Aktuna H. C., Yavuzcan H. G.(Yürütücü)
Erasmus Projesi, 2014 - 2016
Problem Situation
The promotion of successful entrepreneurship in small and medium enterprises in tourism is a key priority of European policy. Also in many countries tourism is a priority, as this sector has a high potential for growth and employment.
However, often the quality of services provided, lags behind the needs and demands of customers. Therefore a more considerate and systematic effort to improve the quality of tourism MsE needs to be made.
Quality improvements can only be made when adequate staff is available.
Only if this staff is productive enough, income opportunities in the tourism sector will increase and additional staff can be attracted on a sustainable basis.
Currently a large part of the tourism SME staff consists of low-skilled workers, part-time workers and sometimes migrants without fully adequate competences. often companies do not invest in these employees. Adapting tourism activity to globalization and new market demands however requires additional efforts to improve the professional skills like IT, meeting customer expectations, flexibility and responsiveness.
The acquisition of professional skills relies on the creation of “learnability”, i.e., the ability to learn. The eight key competencies for lifelong learning (EC (Recommendation 2006/962/EC) give a framework of the necessary competences to acquire.
Acquisition of these key competencies will make employees more productive in itself, but is also a prerequisite for further, more formal training.
For low qualified workers, the tourism sector traditional is a sector that provides an opportunity to enter the labor market. Making the step from low paid, unskilled, temporary, precarious work to a full and productive professional profile, adequate to support the individual and its family, however depends on providing sufficient learning opportunities at the workplace.
The actual workplace is the most important and conductive place to learn, particularly for workers with low educational attainment and learning inhibitions in a formal learning environment.
Learning opportunities at the workplace depend on the owners and managers of tourism SMEs. Only if these are able to develop and implement strategies of workplace learning, the workplace can be a conductive place of building competences.
What did the project do?
In order to fill that role tourism SME managers need support from “facilitators” (consultants specializing in guiding and supporting learners) specialized in supporting the creation of flexible and economic learning pathways for low-qualified workers in the tourism industry.
Therefore it was the aim of the project to qualify 20 specialist learning facilitators to work with 100 hotel and restaurant owners and managers on providing adequate learning pathways for low-skilled employees in the hotel and restaurant industry. The project reached out to at least 500 low-skilled employees of tourism SME. The training material for facilitators, tourism SME owners and employees was made accessible in an online open educational resource.
This way the project contributed to the productivity of this industry, particularly the productivity of SMEs, and enhanced the learning and employment opportunities of weaker groups in the labor market.
A closer cooperation between all relevant actors, more competent tourism SMEs with higher productivity and quality-based competitiveness and thus a positive contribution to the economic development of the region.
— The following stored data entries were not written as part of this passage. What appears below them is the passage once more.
Computed values

| crystal | case | method | remark | energy required for removal at the least strongly held site found, any ligands being taken from the surface [eV] |
|---|---|---|---|---|
| initially bare TiN(100) with 5.6 × 10¹⁴ N cm⁻² replaced by O | removal of one surface atom as Ti(g), 0.71 nm² cell | r2SCAN+rVV10 | not checked against measurements; an upper bound | 6.86 |
| Cl-adsorbed Al(111) (θ = 3.6 Cl/nm², initially adsorbate-free surface) | removal of one surface atom as AlCl3(g), 0.83 nm² cell | r2SCAN+rVV10 | not checked against measurements; a rebuilt layer, which a real surface needn't reach; an upper bound | 1.24 |
| initially bare rutile TiO2(110) surface at HBr coverage of 2.6 nm⁻² | removal of one surface atom as H2O(g), 1.15 nm² cell | r2SCAN+rVV10 | not checked against measurements; an upper bound; sensitive to the slab's thickness | 2.31 |
| initially bare Ge(100), with buckled dimers (p(2×2)), after adsorbing 6.3 F per nm² | removal of one surface atom as GeF(g), 1.28 nm² cell | rev-vdW-DF2//r2SCAN+rVV10 | not checked against measurements; an upper bound | 3.48 |
| rearranged form of fluorinated monoclinic ZrO2(-111), with F, after adsorbing 0.8 HF per nm² | removal of one surface atom as ZrF4(g), 1.33 nm² cell | HSE06//r2SCAN+rVV10 | not checked against measurements; a rebuilt layer, which a real surface needn't reach; an upper bound | 1.47 |
| bixbyite In2O3(111) with 3.4 bridging OH nm⁻², after Cl substitution of 2.3 OH nm⁻² | removal of one surface atom as InCl3(g), 1.78 nm² cell | r2SCAN+rVV10 | not checked against measurements; an upper bound | 8.65 |
| hydroxylated (001)-oriented monoclinic HfO2 with 7.6 bridging OH nm⁻², plus 3.8 adsorbed HCl nm⁻² | removal of one surface atom as H2O(g), 1.05 nm² cell | rev-vdW-DF2//r2SCAN+rVV10 | not checked against measurements; an upper bound | 1.37 |
| Si(111), with one H on each top Si atom, after adsorbing 5.2 HCl per nm² | removal of one surface atom as SiCl4(g), 1.15 nm² cell | r2SCAN+rVV10 | not checked against measurements; a rebuilt layer, which a real surface needn't reach; an upper bound | 1.48 |
| hydroxylated cubic bixbyite Y2O3(111) (initial bridging OH density 3.1 nm⁻²) at an adsorbed HF coverage of 1.0 nm⁻² | removal of one surface atom as H2O(g), 1.94 nm² cell | HSE06//r2SCAN+rVV10 | not checked against measurements; an upper bound | 1.32 |
| rearranged F-containing amorphous Al2O3 after adsorption of 1.8 HF/nm² | removal of one surface atom as AlF3(g), 1.11 nm² cell | r2SCAN+rVV10 | not checked against measurements; a rebuilt layer, which a real surface needn't reach; an upper bound; one patch of a glass that a learned potential made | 3.27 |
| initially bare amorphous InGaZnO4, after adsorbing 1.7 HBr per nm² | removal of one surface atom as ZnBr2(g), 1.16 nm² cell | rev-vdW-DF2//r2SCAN+rVV10 | not checked against measurements; a rebuilt layer, which a real surface needn't reach; an upper bound; one patch of a glass that a learned potential made | 2.97 |
| N-adsorbed Mo(100) (θ = 5.1 N/nm², initially adsorbate-free surface) | removal of one surface atom as Mo(g), 0.79 nm² cell | r2SCAN+rVV10 | not checked against measurements; an upper bound; r2SCAN+rVV10's magnetism here may be an artefact | 7.27 |
| Cl-covered GaAs(110) at a coverage of 17.7 Cl atoms/nm², starting from the clean surface | removal of one surface atom as AsCl3(g), 1.35 nm² cell | RPBE//r2SCAN+rVV10 | not checked against measurements; a rebuilt layer, which a real surface needn't reach; an upper bound | -1.06 |
| N-adsorbed Ni(100) (θ = 1.0 N/nm², initially adsorbate-free surface) | removal of one surface atom as Ni(g), 0.96 nm² cell | RPBE//r2SCAN+rVV10 | not checked against measurements; an upper bound; its electronic state is in doubt | 4.84 |
| rearranged form of amorphous SiO2 with free OH, after adsorbing 5.5 HF per nm² | removal of one surface atom as SiF4(g), 1.45 nm² cell | rev-vdW-DF2//r2SCAN+rVV10 | not checked against measurements; a rebuilt layer, which a real surface needn't reach; an upper bound; one patch of a glass that a learned potential made | 0.79 |
| MoS2 monolayer with an O adatom density of 0.7 nm⁻² | removal of one surface atom as SO(g), 1.40 nm² cell | r2SCAN+rVV10 | not checked against measurements; an upper bound | 3.70 |
| hydroxylated wurtzite ZnO(0001), with 5.6 bridging OH per nm², after replacing 5.5 OH per nm² by Cl | removal of one surface atom as ZnCl2(g), 1.08 nm² cell | rev-vdW-DF2//r2SCAN+rVV10 | not checked against measurements; an upper bound; the polar slab has an unscreened field | 3.32 |
| clean C(100)-(2×1) surface of diamond, with symmetric dimers, after uptake of 11.9 H atoms/nm² | removal of one surface atom as CH2(g), 1.01 nm² cell | r2SCAN+rVV10 | not checked against measurements; an upper bound; r2SCAN+rVV10's magnetism here may be an artefact | 9.91 |
| originally bare (010) face of alpha-MoO3 after uptake of 3.1 HF molecules per square nanometer | removal of one surface atom as H2O(g), 1.29 nm² cell | RPBE//r2SCAN+rVV10 | not checked against measurements; an upper bound; the slab may be too thin | 0.69 |
| restructured bare (0001)-oriented beta-Si3N4 surface after exchanging 2.7 × 10¹⁴ N atoms/cm² for 3 F apiece | removal of one surface atom as SiF4(g), 1.50 nm² cell | r2SCAN+rVV10 | not checked against measurements; a rebuilt layer, which a real surface needn't reach; an upper bound; this coverage is unstable against its neighbours, or a lower structure was missed | 5.67 |
| Cl-adsorbed Cu(111) (θ = 6.1 Cl/nm², initially adsorbate-free surface) | removal of one surface atom as CuCl(g), 0.66 nm² cell | RPBE//r2SCAN+rVV10 | not checked against measurements; an upper bound | 2.65 |
| 4H-SiC(0001), with one H on each top Si atom, after adsorbing 12.2 H per nm² | removal of one surface atom as SiH3(g), 0.98 nm² cell | rev-vdW-DF2//r2SCAN+rVV10 | not checked against measurements; a rebuilt layer, which a real surface needn't reach; an upper bound; on the hexagonally stacked one of this polytype's two terraces | 3.23 |
| rearranged fluorine-terminated β-Ga2O3(010) slab (terminal and bridging F) after HF adsorption at 1.5 molecules nm⁻² | removal of one surface atom as GaF3(g), 1.37 nm² cell | HSE06//r2SCAN+rVV10 | not checked against measurements; a rebuilt layer, which a real surface needn't reach; an upper bound | 3.06 |
| I-covered NiAl(110) at a coverage of 13.0 I atoms/nm², starting from the clean surface | removal of one surface atom as AlI3(g), 0.92 nm² cell | r2SCAN+rVV10 | not checked against measurements; a rebuilt layer, which a real surface needn't reach; an upper bound | 0.02 |
| initially clean MgO(100) with 11.4 adsorbed HCl molecules per nm² | removal of one surface atom as MgCl2(g), 1.41 nm² cell | HSE06//r2SCAN+rVV10 | not checked against measurements; a rebuilt layer, which a real surface needn't reach; an upper bound | 2.39 |
| NiSi(010) (Pnma, b < a and b < c) with 7.1 Cl atoms per nm² adsorbed on the clean surface | removal of one surface atom as SiCl4(g), 1.13 nm² cell | RPBE//r2SCAN+rVV10 | not checked against measurements; a rebuilt layer, which a real surface needn't reach; an upper bound; the starting surface has a lower form | 0.84 |
| clean Ir(100) slab | removal of one surface atom as Ir(g), 1.18 nm² cell | RPBE//r2SCAN+rVV10 | not checked against measurements; an upper bound | 7.08 |
| F-covered AlN(10-10) at a coverage of 8.6 F atoms/nm², starting from the clean surface | removal of one surface atom as AlF3(g), 0.93 nm² cell | RPBE//r2SCAN+rVV10 | not checked against measurements; a rebuilt layer, which a real surface needn't reach; an upper bound | 5.69 |
| initially bare CoSi2(111), ending in a Si-Co-Si trilayer, after adsorbing 12.8 F per nm² | removal of one surface atom as SiF4(g), 1.10 nm² cell | r2SCAN+rVV10 | not checked against measurements; a rebuilt layer, which a real surface needn't reach; an upper bound | 0.70 |
| Si0.5Ge0.5(100)-(2×1), with one H on each dimer atom, after replacing 0.8 H per nm² by F | removal of one surface atom as SiF(g), 1.23 nm² cell | HSE06//r2SCAN+rVV10 | not checked against measurements; an upper bound; one random arrangement of the alloy | 6.01 |
| initially bare cubic TaN(100), after replacing 10.4 N per nm² by O | removal of one surface atom as TaO2(g), 0.77 nm² cell | r2SCAN+rVV10 | not checked against measurements; a rebuilt layer, which a real surface needn't reach; an upper bound; its electronic state is in doubt; r2SCAN+rVV10's magnetism here may be an artefact; the starting surface has a lower form | 9.96 |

For (potential) low-skilled employees employment stability increased as did chances for mobility and further learning. This made a contribution to the reduction of labor market and social problems, mostly among vulnerable groups.
Target group
Three target groups were directly addressed by the project: consultants, tourism SME mangers and tourism SME low-skilled employees.
How was the project useful to the target group?
Consultants from training and consultancy providers working with SMEs in the tourism sector were able to adapt much more to the real and defined learning needs of tourism SMEs and their employees.
SME managers of the tourism sector were able to complement short-term business considerations with a more mid- and long-term staff development strategy, aimed at the key competences of their employees, as the prerequisite of flexibility, employability and “learnability.”
Low-skilled workers of SMEs in tourism who need basic skills development were able to profit from new learning and development opportunities, a more competency-based work organization and more job security through higher productivity. This gave them a better chance to maintain the present employment but also (in the sense of flexicurity) of better chances in the labor market through higher qualification but also a more active and competent general habitus.